→ **EXERCISE AIM**:
Answer these questions from the text below on the lengths and areas in triangle ABC.
1. What numerical value does Fact 5 give for |EM|?
2. What length is stated for BC?
3. Which law is used with triangles ABE and CBE to check whether the same value results in both cases?

Fact 1 |AB|=|BD|, |AM|=|MD| (and also |AE|=|ED|)
Fact 2 $|\triangle ABE|=|\triangle BDE|=|\triangle CDE|=\frac13|\triangle ABC|$
Fact 3 $|AE|=\frac{|AC|}3$
Fact 4 $|\triangle AME|=\frac{|\triangle AMC|}3=\frac{|\triangle ADC|}6=\frac{|\triangle ABC|}{12}=\frac{|\triangle ABE|}4$
Fact 5 $|EM|=\frac{|EB|}4=1$
As now I know all the lengths of AM, BM,DM, EM, I can use right triangles to calculate:
$|AB|=\sqrt{13}$
$|AE|=\sqrt{5}$ $\Rightarrow$ $|AC|=3\sqrt{5}$
$|BD|=\sqrt{13}$ $\Rightarrow$ $|BC|=2\sqrt{13}$
Now I can use cosine law for triangles ABE and CBE to check, whether I get the same value in both cases. (The values of the cosine should be the same, since BE is the bisector.) I get:
$\cos\frac\beta2 = \frac{13+16-5}{2.4.\sqrt{13}} = \frac{24}{8.\sqrt{13}} = \frac 3{\sqrt{13}}$
$\cos\frac\beta2 = \frac{4.13+16-4.5}{2.4.2\sqrt{13}} = \frac{48}{16.\sqrt{13}} = \frac 3{\sqrt{13}}$.

→ **MATERIAL PROVIDED**:

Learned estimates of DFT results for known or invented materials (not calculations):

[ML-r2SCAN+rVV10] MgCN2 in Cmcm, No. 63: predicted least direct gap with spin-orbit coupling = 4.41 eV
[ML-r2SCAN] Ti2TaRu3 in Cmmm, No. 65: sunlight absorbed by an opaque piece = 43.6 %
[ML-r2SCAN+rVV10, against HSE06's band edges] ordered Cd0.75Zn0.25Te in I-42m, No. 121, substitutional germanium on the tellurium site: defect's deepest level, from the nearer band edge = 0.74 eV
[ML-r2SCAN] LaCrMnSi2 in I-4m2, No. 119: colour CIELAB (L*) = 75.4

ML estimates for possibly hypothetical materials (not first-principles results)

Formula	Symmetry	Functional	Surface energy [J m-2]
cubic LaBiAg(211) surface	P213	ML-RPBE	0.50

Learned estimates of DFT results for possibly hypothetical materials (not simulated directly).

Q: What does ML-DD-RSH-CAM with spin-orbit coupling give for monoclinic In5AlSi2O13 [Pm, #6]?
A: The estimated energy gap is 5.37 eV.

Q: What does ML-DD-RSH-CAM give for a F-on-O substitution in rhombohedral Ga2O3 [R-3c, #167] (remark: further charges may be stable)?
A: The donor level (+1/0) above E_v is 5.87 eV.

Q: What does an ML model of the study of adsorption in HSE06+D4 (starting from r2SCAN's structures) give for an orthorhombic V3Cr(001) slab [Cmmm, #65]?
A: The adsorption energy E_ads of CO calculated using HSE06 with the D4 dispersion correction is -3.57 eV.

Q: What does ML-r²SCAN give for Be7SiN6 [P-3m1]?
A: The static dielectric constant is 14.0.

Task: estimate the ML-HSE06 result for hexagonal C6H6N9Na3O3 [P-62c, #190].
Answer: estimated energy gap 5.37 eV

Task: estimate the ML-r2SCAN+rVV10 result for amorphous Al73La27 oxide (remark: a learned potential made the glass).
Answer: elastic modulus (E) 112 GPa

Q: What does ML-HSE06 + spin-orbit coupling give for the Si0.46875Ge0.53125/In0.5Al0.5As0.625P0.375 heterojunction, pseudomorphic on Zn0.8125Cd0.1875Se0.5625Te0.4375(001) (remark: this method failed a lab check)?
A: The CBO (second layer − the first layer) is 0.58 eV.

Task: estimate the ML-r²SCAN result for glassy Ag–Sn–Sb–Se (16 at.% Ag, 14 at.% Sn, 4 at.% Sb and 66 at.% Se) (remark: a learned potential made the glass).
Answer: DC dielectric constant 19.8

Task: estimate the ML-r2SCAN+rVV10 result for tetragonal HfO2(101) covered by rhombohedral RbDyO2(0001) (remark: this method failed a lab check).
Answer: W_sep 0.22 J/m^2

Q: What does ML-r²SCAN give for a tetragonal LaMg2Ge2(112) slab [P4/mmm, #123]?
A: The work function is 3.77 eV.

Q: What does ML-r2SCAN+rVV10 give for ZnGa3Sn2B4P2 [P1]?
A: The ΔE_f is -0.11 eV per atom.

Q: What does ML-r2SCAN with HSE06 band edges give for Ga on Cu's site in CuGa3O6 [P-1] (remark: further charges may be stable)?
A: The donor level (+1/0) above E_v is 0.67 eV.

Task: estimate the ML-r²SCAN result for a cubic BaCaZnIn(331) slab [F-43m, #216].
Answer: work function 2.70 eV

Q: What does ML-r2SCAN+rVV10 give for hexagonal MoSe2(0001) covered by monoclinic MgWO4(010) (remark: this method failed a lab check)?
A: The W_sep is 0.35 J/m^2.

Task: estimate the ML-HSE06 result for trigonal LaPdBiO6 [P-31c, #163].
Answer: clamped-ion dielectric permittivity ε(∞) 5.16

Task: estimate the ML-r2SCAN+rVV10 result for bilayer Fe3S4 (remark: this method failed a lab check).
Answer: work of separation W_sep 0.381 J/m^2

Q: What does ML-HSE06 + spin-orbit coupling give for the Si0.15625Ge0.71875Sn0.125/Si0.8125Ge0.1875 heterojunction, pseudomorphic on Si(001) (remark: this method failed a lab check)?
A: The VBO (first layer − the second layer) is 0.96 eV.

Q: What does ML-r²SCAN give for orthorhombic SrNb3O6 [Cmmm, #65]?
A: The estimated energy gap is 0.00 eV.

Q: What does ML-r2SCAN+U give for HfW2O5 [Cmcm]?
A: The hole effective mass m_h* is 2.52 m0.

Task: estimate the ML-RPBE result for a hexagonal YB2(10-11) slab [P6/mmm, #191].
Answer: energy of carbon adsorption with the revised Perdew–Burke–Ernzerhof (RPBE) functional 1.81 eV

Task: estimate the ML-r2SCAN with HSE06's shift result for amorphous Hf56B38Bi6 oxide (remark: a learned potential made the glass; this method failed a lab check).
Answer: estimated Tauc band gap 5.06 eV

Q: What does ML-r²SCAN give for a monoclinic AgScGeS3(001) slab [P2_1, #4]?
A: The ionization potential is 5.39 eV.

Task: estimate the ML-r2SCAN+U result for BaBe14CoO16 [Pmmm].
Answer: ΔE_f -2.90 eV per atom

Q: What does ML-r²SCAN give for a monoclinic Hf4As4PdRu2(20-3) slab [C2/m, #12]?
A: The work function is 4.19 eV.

→ **SOLUTION TO THIS PROBLEM**:
1. 1
2. $2\sqrt{13}$
3. The cosine law